The rest of the country may only think of the snow, but residents know the Buffalo metropolitan area can be a great place to live.

And maybe the secret is getting out. Places to rent in the region are filling up fast even though more rental units are becoming available all the time. There aren’t many vacancies, and landlords know it.

Renters often don’t know their legal rights, especially if they’re first-time renters or newcomers to the state or the country.

Be aware that a body of law as long and deep as Lake Erie applies to your tenant relationship with your landlord.

Discrimination isn't okay

You may find yourself seriously frustrated by any number of things a landlord might do or refuse to do. Maybe you don’t immediately know why. Or maybe you do.

Whatever the cause of your concern, remember it’s illegal for landlords to discriminate due to national origin, religion, sexual orientation, sex, race, age, disability, family status, military status, and more.

With certain special exceptions, you also can’t be discriminated against because you have children.

Finally, it’s illegal to retaliate against you for trying to exercise your legal rights as a tenant.

Nice digs

Just surviving in your living situation shouldn’t compromise your life, health, or safety.
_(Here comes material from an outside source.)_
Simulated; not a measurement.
{"formula": "RbPu3I8", "space_group": "R-3m", "property": "electric field gradients and quadrupole couplings", "method": {"name": "r²SCAN+rVV10", "program": "dft", "known_error": "In our tests on 74 crystals, none a known magnet or with a U, 83 quadrupole couplings lay typically 10% from the measured ones, but small ones can be far off, and in four salts with nearly degenerate d orbitals Fe's Mössbauer splittings were mostly 1.6 to 3 times too large."}, "notes": ["The gradients are for atoms at rest. Vzz is the tensor's principal value of largest size. A coupling is the size of eQVzz/h, for the isotope's tabulated quadrupole moment Q (Stone, IAEA, INDC(NDS)-0833, 2021). A site's number counts its element's sites in the structure's order.", "Spin–orbit coupling is left out, which can move the gradients at and beside Pu and I. In our tests it moved some heavy elements' by next to nothing, and Bi's in Bi₂Se₃ by over half.", "The gradients are those of the magnetic state, whose order, uneven filling of the orbitals or slight distortion can give a site a gradient or an asymmetry that the structure's symmetry forbids. Where it makes a site's atoms differ, the largest is given. An NQR line leaves out the hyperfine field of that order, which would split it.", "The remaining notes are on the crystal's structure and ground state.", "A partly filled 5f shell has several states in r²SCAN, and a calculation can end in one that is up to 0.1 eV per atom above the lowest, with another gap and another ranking of the magnetic orders. In our tests, r²SCAN's volumes for metals with moments on plutonium ran from 6% too small to 10% too large. In our tests, r²SCAN put plutonium's dihalides, Pu₂Cl₅ and Pu₂Br₅ 50 to 150 meV per atom below mixtures of the metal and the trihalide. That is doubtful, since a study of the phase diagram of Pu and PuCl₃ found no lower chloride (Los Alamos report LADC-5728).", "The ground state's moments on plutonium are the spins alone, without the orbital moments that spin–orbit coupling brings. The real moments on plutonium, and their order, may be quite different, and in many such metals they vanish.", "Without a U, r²SCAN+rVV10 can turn an insulating oxide or halide with moments into a metal.", "r²SCAN+rVV10 can give a metal moments that are too large, or that the real one lacks, and can choose the wrong order."], "caution": "Some of these results are doubtful; see the notes after them.", "structure": {"cell": {"a": 9.541, "c": 20.666}, "sites": [["Rb", "3a", 0, 0, 0], ["Pu", "9e", 0.5, 0, 0], ["I", "6c", 0, 0, 0.2479], ["I", "18h", 0.1524, 0.8476, 0.581]], "relaxed_in": "r²SCAN+rVV10", "starting_structure": "a calculated one from the Alexandria database"}, "values": {"sites": {"Rb": {"Vzz_1e21_V_per_m2": 1.43, "asymmetry": 0.0, "isotope": "87Rb", "quadrupole_coupling_size_MHz": 4.6, "highest_NQR_line_MHz": 2.3}, "Pu": {"Vzz_1e21_V_per_m2": null}, "I1": {"Vzz_1e21_V_per_m2": -5.64, "asymmetry": 0.0, "Vzz_axis": "along c", "isotope": "127I", "quadrupole_coupling_size_MHz": 93.8, "highest_NQR_line_MHz": 28.1}, "I2": {"Vzz_1e21_V_per_m2": -11.9, "asymmetry": 0.48, "Vzz_axis": "towards a neighbouring Rb", "isotope": "127I", "quadrupole_coupling_size_MHz": 198, "highest_NQR_line_MHz": 57.0}}}, "ground_state": {"method": "r²SCAN+rVV10", "program": "dft", "energy_above_hull_meV_per_atom": 43, "magnetic_order": "ferromagnetic", "kind_of_order_is_decided_in_this_method": false}, "notes_on_the_results": {"notes": ["In 10²¹ V/m², Vzz comes out as −15.1 (asymmetry 0.94) at Pu. That isn't given as a value, since the f shell may be partly filled, and this calculation can't be relied on for which of its orbitals are filled.", "By Löwdin's projections, I1's p orbital along the axis of Vzz holds 1.77 electrons, and the two across it 1.73 each on average; I2's p orbital along the axis of Vzz holds 1.83 electrons, and the two across it 1.75 each on average. These counts move charge from anions to cations, so they compare only between sites with like neighbours, and to about 0.03 electron. In our tests an imbalance of under 0.2 electron followed the gradient poorly.", "At Rb, a coarser mesh of k-points may change the gradient by up to a quarter, or by 0.04 × 10²¹ V/m² where it is small.", "Where the asymmetry is near 1, Vzz's sign and axis say little.", "The remaining notes are on the crystal's structure and ground state.", "The magnetic order is undecided, since the lowest states are too close to rank with confidence.", "The ground state's Fermi level lies less than 0.1 eV below a gap of about 0.4 eV, with 1 hole between them for every 12 atoms. DFT can miss strong correlation in the 5f bands of plutonium, so the real states at the Fermi level may be quite different."]}, "run_times": {"this_property": ["r²SCAN+rVV10 single point with electric field gradients, 2 runs (12 atoms, spin-polarised): 2.6 min (243 k-points) and 4.2 min (500 k-points) on 16 vCPUs (Intel Xeon).", "r²SCAN+rVV10 single point (12 atoms, 6×6×6 k-mesh, spin-polarised): 3.8 min on 16 vCPUs (Intel Xeon).", "Together these used 2.8 vCPU-hours."]}}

You will be happy to know that the unit provided by your landlord must be fit for human habitation, and they should keep it that way.
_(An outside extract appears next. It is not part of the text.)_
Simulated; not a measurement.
{"formula": "MgHg2Te3", "space_group": "Cmc2_1", "property": "large polarons", "method": {"name": "r²SCAN+rVV10, by Fröhlich's model and Feynman's solution of it, from the band masses, the Born charges and the vibrations at Γ, with the response to a field in r²SCAN", "program": "dft", "known_error": "In our tests on six simple semiconductors and halides, the electrons' coupling lay within 20% of the value that follows from measurements in five (listed by Devreese, arXiv:cond-mat/0004497) and was half of it in CuCl (whose measured phonon we took from memory), and holes, edges of d or f bands and compounds of Pb, Bi or Po weren't tested."}, "notes": ["Spin–orbit coupling is left out. Where an edge is made of the levels of Hg or Te, other than s levels, it can change that carrier's mass severalfold, and the other values change with the mass.", "Masses are in electron masses, at the polar phonons' energy from each band edge, and α is the Fröhlich coupling. The model leaves out short-range forces, which can trap a carrier whatever its α.", "The remaining notes are on the crystal's structure and ground state.", "Without spin–orbit coupling, a narrow gap in r²SCAN+rVV10 of a compound of Sb, Te, Hg or Tl can be too wide as well as too narrow.", "With spin–orbit coupling a gap in r²SCAN+rVV10 is usually too narrow, so it needn't be nearer the real one than the gap without."], "caution": "Some of these results are doubtful; see the notes after them.", "values": {"electron_frohlich_coupling": null, "electron_polaron_binding_meV": null, "electron_polaron_mass_m_e": null, "hole_frohlich_coupling": null, "hole_polaron_binding_meV": null, "hole_polaron_mass_m_e": null, "mean_longitudinal_polar_phonon_meV": null}, "structure": {"cell": {"a": 13.738, "b": 7.936, "c": 7.547}, "sites": [["Mg", "4a", 0, 0.1654, 0], ["Hg", "8b", 0.167, 0.3314, 0.4991], ["Te", "4a", 0, 0.1616, 0.3684], ["Te", "8b", 0.1642, 0.3326, 0.8743]], "relaxed_in": "r²SCAN+rVV10", "starting_structure": "a calculated one from the Open Quantum Materials Database"}, "ground_state": {"method": "r²SCAN+rVV10", "program": "dft", "energy_above_hull_meV_per_atom": 18, "magnetic_order": "none"}, "notes_on_the_results": {"notes": ["A polar vibration is so soft that the coupling depends on small errors in the forces. The lowest polar one lies at 17 cm⁻¹, and its kinetic energy is 72% Hg and 28% Te. Adding (2.5 meV)² to the square of each vibration's energy changes the coupling by more than our limit of 8%.", "ε∞ is 8.76 and ε₀ is 14.3, and 1/ε∞ − 1/ε₀, as a mean over directions, is 0.0440. The longitudinal polar modes that screen most lie between 5 and 32 meV. One mean stands for them only roughly. Of all this, only ε∞ counts as a value.", "Electrons, at Γ: the conductivity mass is 0.075, and α uses ⟨√m⟩² = 0.075. Summed over the polar modes, α is 0.39, and with a mean phonon of 14 meV the length √(ħ/2mω) is 59.2 Å. The polaron is bound by 5.7 meV, and its mass is 0.080. None of these numbers for the electrons counts as a value, since they rest on that soft vibration.", "Holes, at Γ: the conductivity mass is 0.64, and α uses ⟨√m⟩² = 0.55, over 2 bands. Summed over the polar modes, α is 1.06, and with a mean phonon of 14 meV the length √(ħ/2mω) is 21.9 Å. The polaron is bound by 15.5 meV, and its mass is 0.82. With the band's anisotropy, the coupling is taken to add to the polaron's mass as α = 1.33 would in a round band. By direction and band, the masses run from about 0.071 to 1.3 or more, so one mass stands for them only roughly. None of these numbers for the holes counts as a value, since they rest on that soft vibration.", "The lowest vibration at Γ, at 17 cm⁻¹, is too near zero to tell whether the crystal would distort.", "With so narrow a calculated gap, ε∞ and a light band's mass can be far off, and the polarons' values with them."]}, "run_times": {"this_property": ["r²SCAN+rVV10 finite-difference Γ-point phonons with their ground state (12 atoms, 90 k-points): 7.8 min on 16 vCPUs (Intel Xeon).", "r²SCAN DFPT permittivity and Born charges with their ground state (12 atoms, 90 k-points, further k-points of its own for the field's response): 1.9 min on 16 vCPUs (AMD EPYC).", "r²SCAN+rVV10 single point with band energies (12 atoms, 60 k-points, bands at 56 k-points): 35 s on 16 vCPUs (Intel Xeon).", "Together these used 2.7 vCPU-hours."]}}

Your landlord must also stay out of your rental property except with “reasonable” prior notice.

Even then, entry must be for reasons specified by the law, such as showing your unit to potential new occupants, making needed or consented-to repairs, or for emergencies.

Your security deposit is yours

Your security deposit isn’t a landlord bonus. It’s refundable.

When your lease is up and you move out, it must be returned in full in a reasonable time. In certain cases, even the interest earned on the deposit must go to you.

Although a “cleaning fee” is probably not legal, there certain other things your landlord can do with your deposit.

If you still owe rent or if the rental property has been damaged beyond normally expected daily wear and tear, the landlord can make appropriate deductions from your deposit.